Today, let’s expand our finance knowledge and study what HF portfolio managers and IB traders ‘constantly’ look at: swaptions and the implied interest rate volatility. A swaption, as you may know, is an option to enter an IRS (interest rate swap) with a specified rate at no cost on a future date.
For those who are not familiar with swaps, let’s review quickly the structure of a ‘vanilla’ IRS.
An IRS is a bilateral agreement to swap a fixed rate of interest for a floating rate of interest. It is a derivative contracts (traded OTC) and it involves two counterparties (at least), the fixed receiver (receives a fix rate) and the fixed payer (floating rate). Unlike currency swaps, principal amounts are not exchange in an IRS ‘vanilla’ contract, and only the difference between the fixed and the floating rate is paid/received. In order to trade (hedging/speculating), you need four parameters: the date, the notional amount, fixed rate and the floating rate.
At the inception of the swap, the Net Present Value or the sum of expected PnL should add up to zero. If you type IRS on Bloomberg, you get to the swap manager page that you can see below.
This contract is a 5-year IRS contract, 10Mio USD nominal between Leg 1 ‘Receiver’ and Leg 2 ‘Payer’. Therefore, with a fixed coupon of 1.796627% and October 10th as the effective date (date when interest begins to accrue, the first fixed payment will occur 6 months after that date (on April 10 2014) totalling an amount of 89,831.35 USD.
Fixed rate payment = Fixed rate * (Nb Days / 360 basis) * Notional
Nb of Days = 180, therefore Fixed Payment rate = 89,831.35 USD
On the other side, floating payments will occur every quarter, using the 3-month LIBOR as a benchmark (USD0003M Index). With a 3-month LIBOR trading at 0.23110% at the moment, the first floating-rate payment will occur on January 12 2014 (94 days) totalling an amount of 6,034.28 USD (same computation as the Fixed –rate payment replacing Fixed rate by floating rate). On page 9 (Cashflow, see appendix), you will see all the future payment details.
As all the future payment of Leg 1(Fixed Receiver) will rely on the evolution of the forward LIBOR curve, the swap valuation changes over time and therefore existing swaps become off-market swaps. For the curious ones, you can easily find the math equation on Internet, but the important thing to remember is that the payer (Leg 2) will start to lose money if interest rate started to fall unexpectedly.

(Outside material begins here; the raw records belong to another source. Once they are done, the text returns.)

| crystal | space group | case | functional | remark | result | experiment |
|---|---|---|---|---|---|---|
| HgAsF<sub>4</sub> | P-1 | - | hybrid DFT (HSE06) | - | computed energy gap 4.72 eV | - |
| 4H-silicon carbide | - | - | DFT (r2SCAN) | - | formation energy per atom -0.30 eV/atom | formation enthalpy -66.6 kJ/mol (4H) |
| Sr2Rh3Zn | R-3m | - | DFT (r2SCAN) | - | shear modulus 37 GPa; modulus of elasticity 98 GPa | - |
| CdGeO3 | C2/c | - | hybrid DFT (HSE06) | - | computed direct band gap 3.48 eV; computed band gap in the presence of spin-orbit coupling 3.32 eV; density 5.86 g/cm3; decomposition energy (negative if stable) 1 meV atom⁻¹ | density 5.7 g/cm³ (diopside type, direct density measurement) |
| SnHgK<sub>2</sub>Te<sub>4</sub> | I-42m | - | r²SCAN+rVV10 | - | lattice contribution to the thermal conductivity at 300 K, maximized over direction (Boltzmann equation, r2SCAN functional) 1.11 W/(m K) | - |
| Gd<sub>2</sub>NaSe<sub>3</sub> | Immm | - | DFT (r2SCAN) | - | shear modulus 37 GPa; modulus of elasticity 90 GPa | - |
| TiCdLi<sub>2</sub>O<sub>4</sub> | P2/c | - | r²SCANh | - | computed direct band gap 4.41 eV; computed band gap in the presence of spin-orbit coupling 4.22 eV; density 4.97 g/cm3; decomposition energy (negative if stable) 62 meV atom⁻¹ | - |
| Al<sub>2</sub>CaP<sub>2</sub> | P6<sub>3</sub>/mmc | - | r²SCAN+rVV10 | - | κ<sub>lat</sub> along the a axis at 300 K from the phonon Boltzmann equation in r2SCAN 19.58 W/(m K); lattice thermal cond. κ<sub>latt</sub> ∥ b (T = 300 K, r2SCAN, Boltzmann eq.) 19.58 W/(m K); lattice thermal conductivity along [001] at 300 K obtained by solving the BTE with r2SCAN force constants 12.65 W/(m K); phonon MFP at 50% of cumulative κ<sub>L</sub> at 300 K from the Boltzmann transport equation with r2SCAN 42.5 nm; mean κ<sub>lat</sub> at 300 K with no phonon–isotope scattering (r2SCAN phonon BTE) 17.58 W/(m K); Γ<sub>4ph</sub>/Γ<sub>total</sub> of heat-carrying phonons at 300 K (r2SCAN, BTE) 6.6 % | - |
| PrZnSbO | P4/nmm | (103) surface | r²SCAN+rVV10 | may be polar | surface energy γ 0.92 J m⁻² | - |
| Sr2NiWO6 | I4/m | - | r²SCAN+U | - | computed direct band gap 3.53 eV | band gap 3.3 eV (powder, UV-vis diffuse reflectance) |
| Ir<sub>3</sub>ZrSi<sub>2</sub> | C2/m | - | r²SCAN+rVV10 | - | ratio of the second-largest to the largest principal plasma energy 0.91; solar absorptance of a flat surface 49 %; visible light transmission (VLT) at 10 nm film thickness 23 %; −ε′/ε″ (633 nm) 0.00; power reflection coefficient at 633 nm 48 %; variation of reflectance R with polarisation at 633 nm 6 points | - |
| ordered In<sub>1.5</sub>Al<sub>0.5</sub>O<sub>3</sub> | R-3 | - | a fit to the RPA's screening (on r²SCAN's bands) | - | screening parameter μ 1.42 Å⁻¹ | - |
DFT results

PET-OMAD-S (machine-learned potential) gives CRh3Y [Pm-3m] (remark: without LO-TO splitting) a maximum zone-center phonon frequency (no LO-TO splitting) of 365 cm⁻¹.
Calculated properties

GGA-PBEsol gives Si$_2$SbAs$_3$O$_{14}$ in #143 (remark: doubtful: the cell and its end members may not have kept one structure) an energy of mixing ΔE$_{mix}$ (reference states: SiSb$_2$O$_7$ and SiAs$_2$O$_7$, both in space group P63/m) of 9.892 meV per atom.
{"formula": "CeFe4As12", "sg": "Im-3", "xc": "DFT-r2SCAN", "maximum local magnetic moment [μB]": 0.69, "magnetisation μ0M [T]": 0.00, "abs(P(EF)) [%]": 100}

[LDA] parallel bilayer of InSe in AbbA AbbA stacking, compressed along the stacking direction at 8 GPa, stacking written bottom first, anions in caps (remark: not checked against measurements): energy (enthalpy) relative to AbbA BccB stacking = 610.63 meV per unit cell, interlayer spacing d (between the facing atomic planes) = 3.081 Å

Calculated properties

1. Cd4SSe2Te (space group P3m1): GLLB-SC hole effective mass (harmonic mean over directions) 0.275 m₀
2. TaCuS3 (space group Pnma), (001)-plane biaxial strain: -1.2%: PBEsol (remark: doubtful: the gap is so narrow that the bands may be inverted) hole effective mass (harmonic mean over directions) 1.190 m₀
3. W2Mo2SSe7 (space group P3m1): optB88-vdW hole effective mass (harmonic mean over directions) 1.043 m₀
4. BiAuF4 (space group Cmmm): PBE (remark: doubtful) hole effective mass (harmonic mean over directions) 2.514 m₀
5. ZnSn2CdO4 (space group Imm2), under 1.5 GPa pressure: r2SCAN+rVV10 hole effective mass (harmonic mean over directions) 0.506 m₀
6. CsCu2I3 (space group Cmcm): GLLB-SC hole effective mass (harmonic mean over directions) 0.857 m₀
7. Li4NCl (space group R-3m), (0001)-plane biaxial strain: -3%: GLLB-SC (remark: doubtful) hole effective mass (harmonic mean over directions) 1.135 m₀
8. In2ScYN4 (space group Cm), strained +1.5% in shear between [001] and [010]: PBE (remark: doubtful) hole effective mass (harmonic mean over directions) 0.595 m₀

Here we are now, back to swaptions and the 1Y10Y implied volatility that I like to watch quite a bit. There are two kinds of swaptions, a payer swaption (option to pay fixed-rate, eq. to call option with PnL rising if rates are rising) and a receiver swaption (option to receive fixed-rate, eq. to a put option with PnL rising if rates are falling). If you buy a 1Y10Y 2% receiver swaption, it basically means that you have the right to receive a 2-percent rate on a 10 year basis starting in 1 year. Therefore, as we use the VIX in order to measure the market expectations of near-term volatility in the US stock market (S&P500), we use the 1Y10Y to ‘measure the temperature’ of the interest rate market. Quants use generally the Black’s model, a derived version of the Black and Scholes model (used for calls and puts), as a standard way of quoting prices on swaptions (two other methods of stochastic interpolation to model LIBOR forward rates are CEV and SABR.

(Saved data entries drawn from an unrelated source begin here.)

Computed values

α-GeTe, +0.8% biaxial strain in the (0001) plane / GGA-PBE / atomic volume: 28.1 Å3/atom; vs expt.: unstrained GeTe (Fm-3m): volume = 26.81 Å³/atom (diffraction)
C40 CrSi2 (P6_222) / PET-OMat-S+D3(BJ) (machine-learned potential) / atomic volume: 11.5 Å3/atom; vs expt.: volume = 12.02 Å³/atom (diffraction)
CdS (P6_3mc) / PET-OMat-S (machine-learned potential) / atomic volume: 26.2 Å3/atom; vs expt.: CdS (F-43m): volume = 24.81 Å³/atom (diffraction)
Al4Ni3Co (P4/mmm) / PET-OMat-S (machine-learned potential) / atomic volume: 11.9 Å3/atom
WSTe (R3m) / optB88-vdW / atomic volume: 22.1 Å3/atom
BaInP (I41md), at 4.5 GPa / LDA / atomic volume: 26.0 Å3/atom
SrCeO3 (P3m1) / MACE-MPA-0 (machine-learned potential) / atomic volume: 15.7 Å3/atom
AlGa2In3N6 (Cm) / SevenNet-0 (machine-learned potential) / atomic volume: 13.6 Å3/atom
Al4SeS3 (Pm) / SevenNet-l3i5 (machine-learned potential) (remark: doubtful: it relaxed to a cell whose proportions differ from the given one's by over 8%) / atomic volume: 24.2 Å3/atom
Sn2GeSiO8 (Cmm2), -4.5% uniaxial strain along [001] / SevenNet-0 (machine-learned potential) / atomic volume: 10.5 Å3/atom
Cd2AsI (R-3m) / PET-OMat-S (machine-learned potential) / atomic volume: 28.0 Å3/atom
L12 Ni3Si, at 5 GPa / r²SCAN / atomic volume: 10.2 Å3/atom
MnS (R-3m), -1.5% biaxial strain in the (0001) plane / PET-OMat-S (machine-learned potential) / atomic volume: 15.1 Å3/atom; vs expt.: unstrained MnS (F-43m): volume = 21.95 Å³/atom (diffraction)
GeSi2C2Sn (P3m1), +1.2% biaxial strain in the (0001) plane / PET-MAD-S 1.6 (machine-learned potential) / atomic volume: 15.7 Å3/atom
T2-Mo5B2Si, at 10 GPa / r²SCAN / atomic volume: 12.2 Å3/atom; vs expt.: Mo5B2Si (I4/mcm) at ambient pressure: volume = 12.47 Å³/atom (diffraction)
Ni2Pt2SiGe3 (Pm), +1% uniaxial strain along [001] / GGA-PBE / atomic volume: 15.2 Å3/atom
kesterite-type SnZnCu2Se4, -2% uniaxial strain along [110] / GGA-PBEsol / atomic volume: 22.5 Å3/atom; vs expt.: unstrained SnZnCu2Se4 (I-42m): volume = 22.93 Å³/atom (diffraction)
La2In2N3F3 (Pm) / GGA-PBEsol / atomic volume: 15.9 Å3/atom
HgPbSSe (P4/mmm) / PET-OMat-S (machine-learned potential) / atomic volume: 25.9 Å3/atom
TiZrO4 (P2_12_12), -1% biaxial strain in the (010) plane / PET-OMat-S (machine-learned potential) / atomic volume: 11.5 Å3/atom
MgBi2TiO6 (R-3), -1.5% biaxial strain in the (0001) plane / SevenNet-0+D3(BJ) (machine-learned potential) / atomic volume: 12.1 Å3/atom
Zr2CS2 (I4/mmm) / r2SCAN+D3(BJ) / atomic volume: 20.7 Å3/atom
6H-SiC (P6_3mc), started as P63mc (form 2) / PET-OMat-S (machine-learned potential) / atomic volume: 10.5 Å3/atom; vs expt.: volume = 10.36 Å³/atom (6-layer polytype, diffraction)
YCl (Pm-3m) / r2SCAN+rVV10 / atomic volume: 20.3 Å3/atom
Ge3Si (Cm) / GGA-PBE / atomic volume: 22.9 Å3/atom
zinc-blende SnC / GGA-PBEsol / atomic volume: 15.9 Å3/atom
AlGa5P6 (P3m1), -0.5% uniaxial strain along [1-100] / GFN1-xTB (tight binding) / atomic volume: 22.3 Å3/atom
In2PtLi (Fm-3m) / LDA / atomic volume: 16.8 Å3/atom
Y2Mg3Ag5 (Amm2) / optB88-vdW / atomic volume: 22.1 Å3/atom
AuInO (P-42m) / SevenNet-l3i5 (machine-learned potential) / atomic volume: 19.7 Å3/atom
ZnLaPO (P4/nmm) / SevenNet-0+D3(BJ) (machine-learned potential) / atomic volume: 17.5 Å3/atom
ZnHgSeTe (Pmm2), +1% biaxial strain in the (100) plane / Stillinger-Weber (force field) / atomic volume: 28.2 Å3/atom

If we have a look at 1Y10Y JPY implied volatility back in April/May 2013, we saw a surge in JPY volatility after the BoJ announced its QE plan which consists in doubling its monetary base within the next 2 fiscal years. As you can see it on the graph below, when the IR volatility (white/blue line) rose more than 60% in May, the ten-year JGB yield doubled and touched 1% (May 29th), while Japanese stocks dropped 7% the same day with a USDJPY down 3 figures.

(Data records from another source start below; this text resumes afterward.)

Compound  Case  Functional  Remark  Forward barrier Ea,fwd, referenced to the adsorbed reactant [eV]  Apparent activation barrier, referenced to the gas-phase reactant [eV]  TS energy shift, covered minus clean surface, gas-referenced [eV]
the reaction Ru(C2H5)Cp(CO)2* → Ru(CH3CH)Cp(CO)2* + H* on Ru(0001) precovered with 1.9 (Cp) per nm²  1.59 nm² cell  r2SCAN+rVV10//rev-vdW-DF2  the same calculation in rev-vdW-DF2 missed its lab check on clean surfaces' barriers  0.54  -2.77  0.29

Computed values

6R-tantalum(IV) sulfide, F incorporated on the S sublattice (F<sub>S</sub>) (site 4 of 4), 1 in 16 by SevenNet-0 (machine-learned potential) (remark: doubtful: it includes the strain energy of another functional's geometry) => substitution energy -1.88 eV
SnGeBi<sub>4</sub>Te<sub>8</sub> (Cm), two-dimensional crystal, 1 layer by r2SCAN+D3(BJ) => mean distance to the nearest neighbour 3.016 Å, height between the outermost atoms 11.45 Å, lattice constant a 4.334 Å, lattice constant b 7.512 Å
MgGePAs (I2<sub>1</sub>2<sub>1</sub>2<sub>1</sub>) by PET-MAD-S 1.6 (machine-learned potential) => elastic Debye temperature 336.1 K
InAu<sub>6</sub> (R-3) by PBEsol+SOC => volume 17.5 Å³/atom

When CoRu$_2$Sc$_3$Sn$_3$ [No. 189] is calculated with r²SCAN (remark: metallic, and in good metals electrons carry most of the heat), the bulk over shear modulus is 2.44, the longitudinal sound speed is 5.09 km/s, the transverse sound speed is 2.62 km/s, the mean sound speed is 2.93 km/s, the Debye temperature is 333 K and the minimum lattice thermal conductivity is 0.83 W/(m K). We ran r²SCAN on Mn5Al8 [I-43m] (remark: metallic, and in good metals electrons carry most of the heat) and found that its bulk over shear modulus is 1.46, its longitudinal sound speed is 6.74 km/s, its transverse sound speed is 4.03 km/s, its mean sound speed is 4.46 km/s, its Debye temperature is 549 K and its minimum lattice thermal conductivity is 1.4 W/(m K). When Hf$_4$InRu$_5$ [No. 123] is calculated with r²SCAN (remark: metallic, and in good metals electrons carry most of the heat), the bulk over shear modulus is 1.95, the longitudinal sound speed is 5.10 km/s, the transverse sound speed is 2.81 km/s, the mean sound speed is 3.14 km/s, the Debye temperature is 365 K and the minimum lattice thermal conductivity is 0.91 W/(m K). When stannite Cu$_2$SiTe$_4$Zn [No. 121] is calculated with r2SCAN+rVV10, the bulk over shear modulus is 2.14, the longitudinal sound speed is 4.09 km/s, the transverse sound speed is 2.20 km/s, the mean sound speed is 2.45 km/s, the Debye temperature is 246 K and the minimum lattice thermal conductivity is 0.54 W/(m K).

Investors are still concerned about the volatility of the bond market which would force domestic financial institutions to reduce their JGB holdings. As a reminder, more than 90% of the Japanese government debt is hold by domestic ‘investors’, and 95% of this amount is held by institutional investors (GPIF, Japan Post Bank.. and of course the BoJ). Domestic banks and small/midsize financial institutions account for more or less 29% now, and still remember the ‘VaR shock’ of summer 2003 when 10 JGB yield tripled from 0.5% to 1.6% in June.
According to a study done by JP Morgan [a little while ago], a rise in the ‘JGB volatility’ increasing interest rate by 100bps would cause a loss of 10Tr Yen for Japanese banks. Therefore, if you are holding a LT position on USDJPY or any other asset (bonds, equities), you should pay close attention to the forward curve and the 1Y10Y implied volatility I just presented you.